Euphemisms, and a career-extending paradox

I use a number of euphemisms all the time, in my conversations with folks, trying to balance complete yet brief communications.

A common phrase when trying to show that you’ve seen a similar situation before is … “In a previous life …” (IAPL), as in “In a previous life, we did consolidated financials within the ERP …”. I find it’s a bit smoother than citing the bigger company you used to work for (sounds condescending) or the smaller company you worked for (might not be taken seriously).

Another favorite of mine (variations exist in most IT shops) is the ever-popular “gets hit by a truck“, as in “Who will process the data files if Jim gets hit by a truck?”. In the 80’s and early 90’s, it was a polite way of saying “… if Jim gets another / better job”; nowadays you could be referring to layoffs / outsourcing / M&A transitions as well.
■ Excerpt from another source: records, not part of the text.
Output of a DFT surrogate (not calculations):

tetragonal CaLaRh<sub>4</sub>Al<sub>4</sub> [P4/mmm]
functional: ML-r²SCAN
cohesive energy: 5.17 eV/atom

BaNa3O5 [Cmcm]
functional: ML-r²SCAN
cohesive energy: 3.56 eV/atom

monoclinic Rb<sub>2</sub>RuBr<sub>5</sub>F [C2/c]
functional: ML-r2SCAN+rVV10
cohesive energy: 3.23 eV/atom

monoclinic BaEu(SbN<sub>2</sub>)F<sub>2</sub> [Cm]
functional: ML-r²SCAN
cohesive energy: 4.60 eV/atom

compound & symmetry & theory & k²_max (thickness-shear mode) [%] \\
\hline
tetragonal Ag$_2$La$_2$O$_2$SeS & No. 99 & ML-r2SCAN & 0.3 \\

Estimates from a network trained on simulations for possibly hypothetical materials:

compound; symmetry; case; functional; remark; result
Sr5Pt2Se; P1; -; ML-r2SCAN meta-GGA; -; shear modulus G 15 GPa
Lu3W on top of HfSiO4; -; -; ML-r2SCAN meta-GGA; "a learned potential made the glass; this method failed a lab check"; eWF 3.7 eV
orthorhombic BaNi5As2; Immm; -; ML-r2SCAN meta-GGA; -; shear modulus G 43 GPa
monoclinic W2PdAu3; C2/m; -; ML-r2SCAN meta-GGA; -; shear modulus G 57 GPa
rhombohedral CdInAsS; R3m; Y-on-Cd substitution, under the most favorable growth conditions for the defect; ML-r2SCAN+rVV10 with HSE06 band edges; further charges may be stable; defect formation energy E^f for a mid-gap Fermi level 1.1 eV
cubic Cu6ZnSe8; Fm-3m; Cu_Zn + Zn_Cu antisite pair, charge: 0; ML-r2SCAN meta-GGA; -; formation energy of a close antisite pair 0.5 eV
monoclinic Zr4CP3; C2/m; -; ML-r2SCAN meta-GGA; -; estimated VBM–CBM gap 0.0 eV
Ge0.1As0.43Se0.42S0.05 glass; -; -; an ML model of a learned potential; -; density 4.1 g cm⁻³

True story: IAPL, I once posed the question to a meeting – one of my first with this group of people – “what do we do if Sally gets hit by a bus?”. After the meeting, Sally (not her real name) came to me and was a bit offended, as if I wanted to see physical harm come her way. I was a bit surprised by this reaction – I’d heard the phrase for years in IT circles, and this was an IT person. You never know …

The Career-Extending Paradox appears when you understand the proper way to manage the Hit by a Truck (HBAT) syndrome. Common IT wisdom says the drive for standards, automation, and above all process documentation is how the company / management team can protect from losing key talent when said talent moves on to their next Opportunity. However, most tech folks as a rule resist the documentation task – tedious, boring, not challenging, but I suppose there is also a hint of job-protection in there as well. After all, one thinks, if I am the only one who knows how to do something, they can’t fire me, right?
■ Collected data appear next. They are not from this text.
## amorphous Zn0.47Mg0.25Sn0.17Ga0.11O1.225
ML-r²SCAN+rVV10 results
remark: a learned potential made the glass
density: 5.25 g/cm³

## Ni4PdAg2Al (space group R-3m)
ML-r²SCAN results
plasma frequency: 4.73 eV

## C16H13N3O4 (space group P-1)
ML-r²SCAN+rVV10 results
mean electron effective mass: 8.1 m_e

## ZnGaAl2SiN5 (space group P21), (001) surface
ML-r²SCAN results
surface energy: 2.05 J/m2

## AlZn2NiPt2 (space group Pmm2)
ML-r²SCAN results
predicted band gap: 0.00 eV

## BiSnS2Br (space group Cmcm)
ML-r²SCAN+rVV10 results
formation energy: -0.60 eV/atom

## amorphous Ge0.31Se0.45S0.24
ML-r²SCAN+rVV10 results
remark: a learned potential made the glass
formation energy: -0.21 eV/atom

## Fm-3m Au(111) on Pnnm RuSb2(110)
ML-r²SCAN+rVV10 with HSE06 band edges results
remark: this method failed a lab check
electron barrier: -0.06 eV

## Sr3Ga3SbC2O14 (space group P321), v_Sr, in the growth that favours it most
ML-r²SCAN with HSE06 band edges results
remark: further charges may be stable
formation energy with Fermi level in mid gap: 2.16 eV

## Ti(11-20)/1L InSe junction
ML-r²SCAN+rVV10 results
unrelaxed work of separation: 5.72 J/m²

## AgScSi3O8 (space group P-1)
ML-r²SCAN results
electronic permittivity: 3.00

## Cs2LiSbCl6 (space group Fm-3m)
ML-r²SCAN+rVV10 results
hole mass: 1.60 m_e

## SrW4O12 (space group Im-3m)
ML-HSE results
predicted band gap: 0.00 eV

## Mg3Pd20P6 (space group Fm-3m)
ML-r²SCAN results
plasma frequency: 3.04 eV

## SrNb2FN2 (space group P-3m1)
ML-r²SCAN results
shear modulus: 90 GPa

## amorphous Ir44Ta32Si24 oxide
an ML model of a learned potential results
density: 4.99 g/cm³

## interface of In0.4375Al0.5625As0.75P0.25 with In0.375Al0.125Ga0.5As on a (110) ZnTe substrate
ML-HSE06 with spin–orbit coupling results
remark: this method failed a lab check
hole barrier from the first layer into the second: -0.28 eV

## Fe2MoS6 (space group Aea2)
ML-r²SCAN+U results
bulk modulus: 25.2 GPa

## K in Mo at 650 K
ML-r²SCAN results
free energy of segregation to grain boundaries: -2.27 eV

## Ba2NiAs2 (space group Cmcm)
ML-r²SCAN results
shear modulus: 21.5 GPa

## amorphous Te0.61Sr0.33Ti0.06O1.67
ML-r²SCAN results
remark: a learned potential made the glass
static dielectric constant: 15.5

## Al3PO6 (space group Pna21), (010) surface plane
ML-r²SCAN+U results
ionization energy: 6.95 eV

## amorphous Ge0.18Sb0.45Se0.37
ML-r²SCAN with HSE06's shift results
remark: a learned potential made the glass; this method failed a lab check
predicted Tauc gap: 0.49 eV

## P63/mcm Ti5Si3(10-10) on P-3m1 Nd2O3(01-11)
ML-r²SCAN+rVV10 with HSE06 band edges results
remark: this method failed a lab check; 4f levels left out
electron barrier: 0.94 eV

Two problems with that thinking …

  1. Wrong, they’ll smoke you anyway
  2. It becomes a set of virtual handcuffs, that ties you forever to do this particular processing job, leaving no time for new and exciting projects / opportunities.

The great paradox comes when you realize that, using automation, process simplification, and documentation, you need to constantly eliminate your own job to keep moving forward. At first, it’s a bit unnerving when you think of it that way, but that’s really the only way you can keep moving forward – don’t get tied down!